I'm implementing a GUI built on top of OpenGL. I came to the problem that each GUI will have -- text rendering. I know of several methods of rendering text in OpenGL, however, I'm wonderin which of them would be best suited for a GUI.
Generally in a GUI we have two types of text -- static and live. Static is easy enough -- we can render a TTF to a texture and forget about it. It's the "live" text that is more bothering me -- imagine console, or a live chat in a multi-player game.
I thought of several options:
The question hence is -- how to render text in OpenGL efficiently?
If this helps, I'm coding in STL/Boost-heavy C++ and aiming at GForce 6 and later graphics cards.

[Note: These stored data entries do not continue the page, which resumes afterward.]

Si -6.065 -10.555 0.007
Si -8.52 -6.326 0.04
Si -6.116 -2.007 -0.001
O -11.871 -6.238 0.612
O -2.194 -6.089 0.574
O -4.616 -10.322 0.665
O -7.065 -6.046 0.659
O -9.608 -1.789 0.677
O -4.675 -1.776 0.668
O -12.057 2.523 0.669
O -7.119 2.527 0.653
O -12.078 -2.534 1.124
O -7.138 -2.514 1.132
O -2.199 -2.476 1.128
O -9.585 1.799 1.131
O -4.645 1.794 1.138
O -9.453 -6.854 1.244
O -4.626 -6.777 1.16
O -2.124 -10.967 1.387
Si -6.066 -6.529 1.826
Si -1.198 -6.538 1.758
Si -8.571 -2.262 1.811
Si -3.636 -2.246 1.803
Si -11.027 2.024 1.799
Si -6.092 2.036 1.793
Si -3.646 -10.743 1.878
Si -10.923 -6.641 1.854
O -11.527 0.636 2.433
O -11.468 -7.981 2.536
O -6.579 -7.892 2.499
O -1.709 -7.892 2.454
O -9.079 -3.628 2.484
O -4.125 -3.618 2.48
O -6.609 0.666 2.452
O -1.701 0.688 2.499
O -10.904 -5.459 2.942
O -1.111 -5.371 2.865
O -8.453 -1.124 2.942
O -3.538 -1.119 2.947
O -5.992 3.157 2.942
O -3.646 -9.595 3.005
O -5.977 -5.395 2.964
O 1.389 -1.138 2.961
Si -7.524 -8.547 3.626
Si -2.628 -8.514 3.62
Si -10.01 -4.303 3.608
Si -5.059 -4.256 3.624
Si -0.151 -4.283 3.555
Si -7.523 0.007 3.601
Si -2.612 0.001 3.629
Si -10.008 4.245 3.646
O -11.001 -3.213 4.247
O -1.05 -3.141 4.235
O -8.462 -7.425 4.289
O -3.508 -7.356 4.288
O -6.006 -3.132 4.271
O -8.466 1.119 4.276
O -3.558 1.096 4.32
O 1.403 1.124 4.279
O -1.689 -9.193 4.737
O 0.755 -4.972 4.689
O -6.574 -0.628 4.735
O -1.648 -0.647 4.74
O -9.074 -4.922 4.76
O -4.137 -4.877 4.787
O -9.121 3.598 4.817
O -4.148 3.603 4.776
Si -8.567 -6.292 5.426
Si 1.264 -6.333 5.367
Si -3.624 -6.25 5.444
Si -6.089 -2.001 5.413
Si -1.129 -2.021 5.386
Si -8.57 2.228 5.436
Si 1.29 2.259 5.414
Si -3.648 2.234 5.452
O -9.605 -1.828 5.982
O -7.129 -6.045 6.095
O -2.193 -6.004 6.126
O -4.647 -1.788 6.089
O 0.314 -1.784 6.053
O -7.125 2.497 6.079
O -2.213 2.468 6.129
O 2.728 2.51 6.085
O 0.266 -6.78 6.546
O -7.136 -2.457 6.545
O -2.153 -2.502 6.524
O -4.659 -6.779 6.554
O 2.759 -2.55 6.588
O -4.676 1.753 6.593
O 0.266 1.778 6.559
O -7.135 6.044 6.56
Si -6.095 -6.535 7.224
Si -1.159 -6.527 7.24
Si -3.59 -2.28 7.198
Si 1.312 -2.259 7.225
Si -8.6 -2.244 7.165
Si -6.12 2.016 7.237
Si 3.757 2.029 7.224
Si -1.163 2.006 7.256
O -4.037 -3.691 7.826
O -1.674 -7.903 7.888
O 3.255 -7.878 7.867
O 0.779 -3.618 7.887
O -1.628 0.631 7.947
O -6.659 0.657 7.903
O 3.257 0.663 7.902
O -4.138 4.912 7.893
O 3.727 -5.334 8.258
O -5.973 -5.402 8.357
O -1.033 -5.426 8.405
O -3.491 -1.165 8.355
O 1.399 -1.113 8.352
O -1.07 3.15 8.384
O -6.024 3.156 8.366
O 3.861 3.165 8.358
Si 2.34 -8.531 9.016
Si -5.021 -4.26 8.965
Si -0.112 -4.281 9.047
Si 4.627 -4.219 8.968
Si 2.307 0.025 9.032
Si -5.069 4.261 9.032
Si -0.143 4.286 9.038
Si -2.58 -0.044 9.057
O -5.973 -3.052 9.456
O 3.713 -3.05 9.587
O 1.416 -7.414 9.703
O -1.052 -3.172 9.725
O -3.533 1.073 9.709
O 1.364 1.16 9.667
O -5.986 5.388 9.711
O -1.068 5.432 9.68
O 5.751 3.628 10.141
O -4.153 -4.88 10.173
O 0.849 -4.906 10.176
O -1.69 -0.699 10.228
O -6.907 -0.595 10.212
O 3.208 -0.592 10.216
O -4.137 3.586 10.154
O 0.776 3.649 10.198
Fe -6.088 -1.984 10.835
Si 3.727 -1.994 10.806
Si -3.639 2.22 10.833
Si 6.239 2.264 10.831
Si -1.164 6.56 10.826

A periodic cell (FeO96Si47, charge -1, net moment 5 μB), relaxed in HSEsol:
144
Lattice="-12.3311 4.2716 0 -2.4662 -12.8149 0 7.3987 4.2716 10.8366" pbc="T T T"
Si -11.044 -1.974 0.027
Si -6.092 -2.01 0.02
Si -8.581 2.24 0.016
O -4.678 -10.289 0.673
O -12.081 -6.097 0.662
O -7.115 -6.061 0.675
O -2.192 -6.06 0.673
O -4.66 -1.768 0.7
O -9.602 -1.709 0.676
O -12.054 2.466 0.674
O -7.137 2.533 0.657
O -2.215 -11.03 1.124
O -9.592 -6.778 1.121
O -4.651 -6.799 1.135
O -7.141 -2.465 1.148
O -2.196 -2.524 1.115
O -4.678 1.789 1.088
O -12.055 -2.472 1.18
O -9.567 1.71 1.169
Si -3.643 -10.776 1.806
Si -11.033 -6.544 1.79
Si -6.087 -6.544 1.806
Si -1.172 -6.512 1.832
Si -3.614 -2.261 1.823
Si -8.584 -2.218 1.807
Si -11.012 1.987 1.807
Si -6.105 2.031 1.781
O -11.494 0.597 2.445
O -6.628 0.661 2.434
O -11.513 -7.903 2.499
O -6.584 -7.915 2.479
O -1.677 -7.869 2.526
O -9.092 -3.591 2.465
O -4.131 -3.625 2.493
O -1.672 0.676 2.489
O -3.549 -9.636 2.939
O -10.937 -5.391 2.912
O -5.992 -5.411 2.937
O -8.517 -1.081 2.937
O 1.425 -1.143 2.938
O -5.988 3.14 2.939
O -1.092 -5.366 2.956
O -3.477 -1.129 2.95
Si -7.517 -8.562 3.617
Si -2.63 -8.526 3.645
Si -10.011 -4.272 3.593
Si -5.101 -4.258 3.616
Si -0.117 -4.263 3.597
Si -7.567 0.035 3.586
Si -2.562 -0.011 3.648
Si -9.998 4.263 3.624
O -6.094 -3.147 4.205
O -0.989 -3.074 4.201
O -8.479 1.181 4.248
O -8.446 -7.434 4.282
O -3.569 -7.413 4.32
O -10.954 -3.171 4.284
O -3.518 1.099 4.311
O 1.39 1.121 4.27
O -9.072 -4.935 4.72
O 0.798 -4.93 4.741
O -6.668 -0.626 4.722
O -1.717 -9.21 4.781
O -4.197 -4.914 4.774
O -1.595 -0.628 4.767
O -9.076 3.646 4.792
O -4.126 3.597 4.754
Si -8.569 -6.294 5.41
Si 1.29 -6.3 5.414
Si -6.082 -1.993 5.352
Si -1.025 -1.999 5.413
Si -3.616 2.236 5.442
Si 1.273 2.232 5.429
Si -8.527 2.276 5.426
Si -3.684 -6.27 5.458
O -4.621 -1.73 5.864
O 0.49 -1.731 5.935
O -7.064 2.518 6.045
O -7.15 -6.039 6.112
O -2.232 -6.034 6.099
O -9.601 -1.799 6.08
O -2.177 2.498 6.1
O 2.71 2.497 6.099
O 0.246 -6.761 6.544
O -7.106 -2.474 6.519
O -7.151 6.042 6.53
O -4.704 -6.771 6.599
O -1.858 -2.552 6.627
O 2.853 -2.496 6.625
O 0.264 1.725 6.574
O -4.634 1.784 6.599
Si -1.185 -6.493 7.225
Fe -3.572 -2.358 7.225
Si -8.536 -2.262 7.197
Si 1.366 -2.229 7.187
Si -6.092 2.007 7.225
Si 3.758 2.032 7.225
Si -6.153 -6.57 7.263
Si -1.173 1.989 7.253
O -4.261 -3.939 7.823
O -4.199 4.824 7.825
O -1.668 -7.866 7.905
O -9.026 -3.638 7.876
O 0.815 -3.585 7.85
O -6.628 0.633 7.85
O -1.704 0.644 7.931
O 3.274 0.67 7.919
O 3.857 -5.411 8.35
O 1.405 -1.1 8.338
O -1.059 -5.356 8.351
O -6.048 3.104 8.406
O -1.041 3.142 8.37
O 3.88 3.172 8.352
O -6.145 -5.563 8.515
O -3.591 -1.136 8.586
Si 2.362 -8.53 9.02
Si -5.156 -4.384 9.037
Si -0.127 -4.217 8.992
Si -7.528 -0.023 9.008
Si 2.335 0.001 9.04
Si -5.106 4.25 9.024
Si -0.123 4.275 9.035
Si -2.632 -0.002 9.097
O 1.435 -7.391 9.669
O -6.059 -3.206 9.683
O 3.88 -3.173 9.696
O -1.046 -3.095 9.675
O 1.411 1.116 9.731
O -3.523 1.188 9.728
O -6.019 5.41 9.659
O -1.063 5.386 9.709
O 0.805 -4.889 10.129
O -6.592 -0.677 10.138
O -4.243 -4.953 10.249
O 3.262 -0.676 10.167
O -1.627 -0.569 10.244
O 0.824 3.628 10.165
O 5.732 3.627 10.179
O -4.182 3.661 10.201
Si 1.3 -6.258 10.805
Si -6.109 -2.059 10.802
Si -1.161 -1.984 10.833
Si 3.774 -2.044 10.833
Si 6.24 2.246 10.826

EDIT2: Sean Barrett just released Bitmap fonts for C/C++ 3D programmers.
EDIT: another code gem that's worth a look is Font Stash which leverages Sean Barrett's stb_truetype.h.
You can create a texture in which you render all the characters of your font. Then you just draw textured quads with orthographic projection and proper texture coordinates: this approach works when your text is in a language that doesn't contain much symbols: like english. The font texture is created once at the beginning of the application and then rendering quads is really fast.
That's what I'm using and I believe it's the fastest way to render text in OpenGL. At first, I used Angelcode's Bitmap Font Generator tool and then I integrated FreeType directly and built a big texture containing all the glyphs at application launch. As for tips to improve the quads rendering speed, I just used VBO as for the rest of the geometry in my application.
I'm surprised you have doubts about quad rendering while you don't seem to worry about the performance of generating a texture on the cpu, then uploading it, then binding it to finally render a rectangle with it, that for each frame. Changing OpenGL states is the bottleneck, not the 500 - 1000 quads you'll use for text.
Also, have a look at libraries like the FTGL library who converts the whole font into polygons (geometric fonts).